Wednesday, February 7, 2018

Some Time Ago we published this item here on Lex Anteinternet: Coal: Understanding the time line of an industry


 North Antelope Coal Mine, Converse County Wyoming, 2005.  Taken from space with a Kodak 760C digital camera fitted with a 400 mm lens.
Lex Anteinternet: Coal: Understanding the time line of an industry:   Me, third from right, when I thought I had a career in geology, and probably in coal. There is a lot of speculation about a revival...
And today news is published in the Tribune to the effect that in spite of a recovery, to an extent, in coal, and in spite of a new regulatory environment, coal will not only never become what it once was it is, yes, on a continued downwards slide in the near term.

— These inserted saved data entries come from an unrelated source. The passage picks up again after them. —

With HSE06 on r²SCAN geometries, we obtain for an O atom (neighbours Ga at 1.85 Å (which has 4 O), Zn at 1.89 Å (3 O), In at 2.27 Å (4 O); 3.57 Å from the defect) at an O vacancy holding one H (charge 0; as H on metal; the missing O was bonded to 2 In and 1 Ga; nearest metals Ga at 1.7 Å, In at 2.7 Å, Zn at 3.3 Å, Ga at 3.3 Å and In at 3.4 Å) in amorphous InGaZnO$_4$ with a low mass density of 4.75 g cm⁻³ (remark: not checked against measurements; a learned potential made the glass) a ¹⁷O isotropic hyperfine coupling constant of -68.9 MHz, a principal ¹⁷O HFCC (smallest in magnitude) of -57.3 MHz, an intermediate-magnitude principal component of the oxygen-17 hyperfine interaction of -57.7 MHz and a principal ¹⁷O HFCC (largest in magnitude) of -91.6 MHz.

According to HSE06-D3(BJ)//r2SCAN+rVV10, the reaction N-H* + SiMe3(NMe2) → N-SiMe3* + HNMe2 (SiMe3(NMe2) = (dimethylamino)trimethylsilane) on α-cristobalite SiO₂(101) surface with 4.9 NH₂ groups per nm² (1.63 nm² supercell) (remark: r2SCAN+rVV10 missed its lab check on barriers; the slab has a lower form; the surface is metastable, as it has a lower form) has an activation barrier (from the adsorbed state) of 1.35 eV and a transition-state energy (relative to the separated reactants) of 0.64 eV.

Calculated properties

Within GGA-PBE, ZnCd3Te4 [P-43m] (remark: doubtful: it includes the strain energy of another functional's geometry) is found to have an enthalpy of mixing ΔH_mix from the F-43m end members CdTe and ZnTe of 6.454 meV per atom. Zn3CdTe4 [P-43m] was studied in r2SCAN0 (remark: doubtful: it includes the strain energy of another functional's geometry), where its enthalpy of mixing ΔH_mix from the F-43m end members CdTe and ZnTe equals 9.928 meV per atom. Within r2SCAN0, tetragonal ZnCdTe2 [#115] (remark: doubtful: it includes the strain energy of another functional's geometry) is found to have an enthalpy of mixing ΔH_mix from the F-43m end members CdTe and ZnTe of 10.97 meV per atom.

[DFT-HSE06] double perovskite BiCl6Cs2Na: computed band gap = 4.69 eV; vs measured: optical gap 3.42 eV (UV-vis absorption)
[DFT-HSE06] rhombohedral Ba3InS6Y (R-3c, rhombohedral): computed band gap = 3.46 eV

| Formula | Symmetry | System | Method | Electronic DOS in a window of about ±0.2 eV centered on the Fermi energy [states/eV per atom] |
|---|---|---|---|---|
| TaTi3C2 | Pm | constrained to the HfTi3C2 lattice | N12 | 0.746 |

Simulation summary

Within PBE0@PBE, yttrium oxide (Y2O3) [R-3c] is found to have a calculated band gap Eg of 6.92 eV. Experimentally, Y2O3 (Ia-3) has a band gap of 5.6 eV (approximate value).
DFT results

DFT-LDA run on Hg7 S4 Te3 in R3m, #160 (remark: doubtful: it includes the strain energy of another functional's geometry) finished: ΔHf = -0.2 eV/atom
r²SCAN-L run on C6 Hf1 Ta5 in P-3m1, #164 (remark: doubtful: it includes the strain energy of another functional's geometry) finished: ΔHf = -0.8 eV/atom
DFT-LDA run on Au1 Co1 N1 Sr2 in P4/mmm, #123 finished: ΔHf = -0.8 eV/atom
TM run on Cu1 Nb1 in P63/mmc, #194 finished: ΔHf = 0.6 eV/atom
HSE run on Ca1 Nb2 O6 in C2/m, #12 finished: ΔHf = -3.0 eV/atom; vs lab value: Ca1 Nb2 O6 (Pbcn): formation enthalpy -2664 kJ/mol, or -3.068 eV/atom (powder, 298.15 K)
RPA@r²SCAN run on Ga2 Pt2 Rh1 in P-3m1, #164 finished: ΔHf = -0.6 eV/atom
r²SCAN run on Ir1 Ni2 Pd1 Si2 in P4mm, #99 finished: ΔHf = -0.6 eV/atom
HSE run on Ge1 Si1 Sn1 Sr2 in Pm, #6 finished: ΔHf = -0.5 eV/atom
GGA-PBEsol run on Ga2 Pd1 in I4/mcm, #140 finished: ΔHf = -0.4 eV/atom
SevenNet-l3i5 (machine-learned potential) run on Ge1 Ta1 Ti1 in I4/mmm, #139 finished: ΔHf = -0.5 eV/atom
DFT-LDA run on Al2 Ru1 in P4/mmm, #123 (remark: doubtful: it includes the strain energy of another functional's geometry) finished: ΔHf = -0.5 eV/atom
HSE run on Ir3 Ni1 Ru2 Sc6 in C2/m, #12 finished: ΔHf = -1.0 eV/atom
r²SCAN run on Ni2 Sc3 Zn1 in P4/mmm, #123 finished: ΔHf = -0.5 eV/atom
RPA@r²SCAN run on Mg1 Nb2 Ti1 in P4/mmm, #123 finished: ΔHf = 0.1 eV/atom
PET-OMat-S (machine-learned potential) run on Zr3NiN in Cmcm finished: ΔHf = -1.0 eV/atom
r²SCAN-L run on Al9 Nb1 Ta2 in Fmmm, #69 finished: ΔHf = -0.4 eV/atom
Simulation summary

Task: estimate the DFT (PBE) result for MgCo6Ge6 (P6/mmm) (+1% biaxial strain in the (10-10) plane).
Answer: calculated Eg 0.00 eV

Task: estimate the DFT (PBEsol) result for a two-dimensional crystal of Ga2Te2S.
Answer: calculated Eg 0.00 eV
First-principles data

compound & space group & case & method & remark & work function [eV] \\
\hline
Nb2PdSe6 & C2/m & (20-1) surface, ending in Se over 2 Se & r2SCAN+rVV10 & - & 5.35 \\
orthorhombic BaHf$_{2}$F$_{11}$(001) & Ibam, #72 & top layer half a layer of F, then Ba & DFT-r2SCAN & The work function lies outside the usual range, so it may be wrong & 8.19 \\
tetragonal TbMn$_{4}$Al$_{8}$(101) & I4/mmm, #139 & top layer half a layer of Al, then TbMn$_{2}$Al$_{2}$ & DFT-r2SCAN & - & 3.96 \\
tetragonal GdAg$_{2}$Si$_{2}$(101) & I4/mmm, #139 & top layer Ag, then Si & DFT-r2SCAN & - & 4.55 \\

We ran DFT-r2SCAN on Mg3Rh2PtZn3 (P-62m) and found that its ratio of absorption cross-section to particle volume for a small sphere suspended in water at wavelengths of 400 to 700 nm is 19 μm²/μm³ and its ratio of absorption cross-section to particle volume for a small sphere suspended in water at wavelengths of 700 to 1350 nm is 5.6 μm²/μm³.
When Ca2CuAl7 (P-4m2) is calculated with DFT-r2SCAN, the bulk modulus K is 65 GPa.
We ran DFT-HSE06 on the rubidium strontium manganese fluoride Rb3SrMn2F9 (P-3m1) and found that its calculated minimum direct band gap is 5.15 eV.
When W3Cr13 (Amm2) is calculated with DFT-r2SCAN, the electronic DOS at the Fermi energy is 0.16 per eV per atom.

When AlGa2Nb3N8 [Pm] is calculated with DFT (LDA) (remark: doubtful: it includes the strain energy of another functional's geometry), the E_mix (ref. Ga3Nb3N8 and Al3Nb3N8, both Pm) is 0.172 meV atom⁻¹.
We ran DFT (LDA) on a sheet of Sn3PtS2Se6 (remark: doubtful) and found that its electron affinity χ is 5.14 eV.
When a (11-20)-oriented surface of niobium molybdenum nitride (NbMoN2) [P-6m2] (5.9 Å film) is calculated with PET-OMat-S (machine-learned potential), the surface energy σ is 1.48 J m-2.
We ran DFT (LDA) on a nanosheet of ε-indium(II) selenide (3 layers) and found that its ionization potential (IP) is 5.70 eV.
We ran DFT-PBEsol on a (11-20)-oriented surface of rhombohedral cadmium metastannate (5.5 Å film) and found that its electron affinity χ is 5.35 eV.
We ran DFT-PBEsol on barium zirconium oxide (BaZrO2) [R3m] (remark: doubtful: it includes the strain energy of another functional's geometry) and found that its heat of formation is -2.35 eV atom⁻¹.
When tantalum iridium silicide (TaIrSi2) [Pmn2_1] is calculated with DFT-PBE, the heat of formation is -0.39 eV atom⁻¹.
When Ga4TeSeS2 [P3m1] is calculated with PBE+D3(BJ), the lattice parameter a is 3.779 Å and the lattice constant c is 15.73 Å.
Calculated properties

Formula, Symmetry, System, Method, E_surf [J/m²]
Ba2NH, R-3m, "(0001) surface, ending in half a plane of H over Ba", r2SCAN, 0.48
Y2MoO6, C2/c, "(100) surface, ending in O over O and Y", r2SCAN, 1.06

DFT results

## K2CdF2Br2 (P4/mmm), fixed K2CdF2I2 cell
r2SCAN+D3(BJ) results
hole effective mass mh* harmonically averaged over directions: 1.354 mₑ

## CdZn5S6 (P3m1)
GLLB-SC results
hole effective mass mh* harmonically averaged over directions: 0.655 mₑ

## LaNbO4 (P-4m2), fixed YNbO4 cell
PBEsol results
hole effective mass mh* harmonically averaged over directions: 1.173 mₑ

## SnGeSSe (Pm), (001)-plane biaxial strain: -1%
PBEsol results
hole effective mass mh* harmonically averaged over directions: 0.423 mₑ

## Ga3AlN4 (Pm), (001)-plane biaxial strain: -1%
PBE+D3 results
hole effective mass mh* harmonically averaged over directions: 0.541 mₑ
elastic strain energy: 2.571 meV per atom
average in-plane normal stress (+ tensile, − compressive): -3.690 GPa

## WO2 (P63/mmc)
r2SCAN+rVV10 results
hole effective mass mh* harmonically averaged over directions: 0.447 mₑ

## Cd3In2GeO8 (Cm), ε_[100] = -1%, uniaxial
PBE results
hole effective mass mh* harmonically averaged over directions: 3.858 mₑ

## alpha-GeS, ε_[001] = +1%, uniaxial
LDA results
hole effective mass mh* harmonically averaged over directions: 0.350 mₑ
experiment: unstrained GeS (orthorhombic layered, Pnma): hole mass = 2.44 m_e (along c, 77 K, ARPES)

## Mo4SSe5Te2 (Pm), ε_[010] = -2.25%, uniaxial
PBE+D3(BJ) results
hole effective mass mh* harmonically averaged over directions: 1.354 mₑ
elastic strain energy: 5.982 meV per atom
stress along the uniaxial loading direction (positive for tension): -4.150 GPa

## AgLiTa2O6 (Cmmm)
vdW-DF results
hole effective mass mh* harmonically averaged over directions: 0.905 mₑ

## NaAgNb2O6 (R3)
mBJ results
remark: doubtful
hole effective mass mh* harmonically averaged over directions: 2.750 mₑ

## InGa3Al2N6 (P3m1), (0001)-plane biaxial strain: +2.4%
PBE results
hole effective mass mh* harmonically averaged over directions: 0.616 mₑ
elastic strain energy: 14.68 meV per atom
average in-plane normal stress (+ tensile, − compressive): 7.885 GPa

## SnZnO2 (P21/m)
PBE+D3(BJ) results
hole effective mass mh* harmonically averaged over directions: 1.387 mₑ

## KAgSiF6 (F-43m)
PBEsol results
remark: doubtful
hole effective mass mh* harmonically averaged over directions: 5.555 mₑ

## PbAl2HfO6 (R32)
PBEsol results
hole effective mass mh* harmonically averaged over directions: 1.242 mₑ

## ZrGe3Si2N8 (C2), +3% biaxial (001) strain at constant perpendicular cell length
PBEsol results
remark: doubtful
hole effective mass mh* harmonically averaged over directions: 1.956 mₑ
elastic strain energy: 24.79 meV per atom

More specifically, the Tribune reports:
Production in Wyoming’s Powder River Basin could fall to about 260 million tons by 2023, according to the Annual Energy Outlook. Of the three coal regions in the country, the West and Appalachia are both poised to lose. Midwestern coal production may increase slightly.
This down from a pre crash output of 400 million tons.

Why?
. . . declining demand for coal to burn in power plants has rapidly eroded coal’s dominance in the electricity market. In the last three years, coal went from producing about 40 percent of the country’s electricity, to 30 percent. Wyoming in particular has lost nearly 1,000 miners since 2015, though a fraction has returned.
 * * *
Low natural gas prices are the key factor in the challenge to coal, said Linda Capuano, administrator of the Energy Information Administration, in a live release of this year’s outlook data.
As gas outcompetes coal in the electricity sector, the most expensive coal plants to run will continue to be shut down, she said.
Wyoming has already lost customers to this trend. Two coal-fired power plants slated to close in Texas bought the majority of their coal from Peabody Energy’s Rawhide mine north of Gillette.
Yup.  Just what I reported here a year ago.

Not that this should be news.  As I also reported, this trend is a century old now.  It's just entering a final and accelerated phase.  A phase which Wyomingites need to take note of, given the role coal has played in our budget for years.

Indeed, on that budget, we learned just yesterday that one of the legislators, contemplating the end of the a Federal severance tax that funds the Abandoned Mines fund, wishes to replace that tax with a state one. That would have no impact on the overall tax rate on coal, it would remain the same, and therefore it's not a bad idea.  But at the same time this report demonstrates why funding models based on coal have to be temporary in nature, or that they certainly can't occupy the place they once did.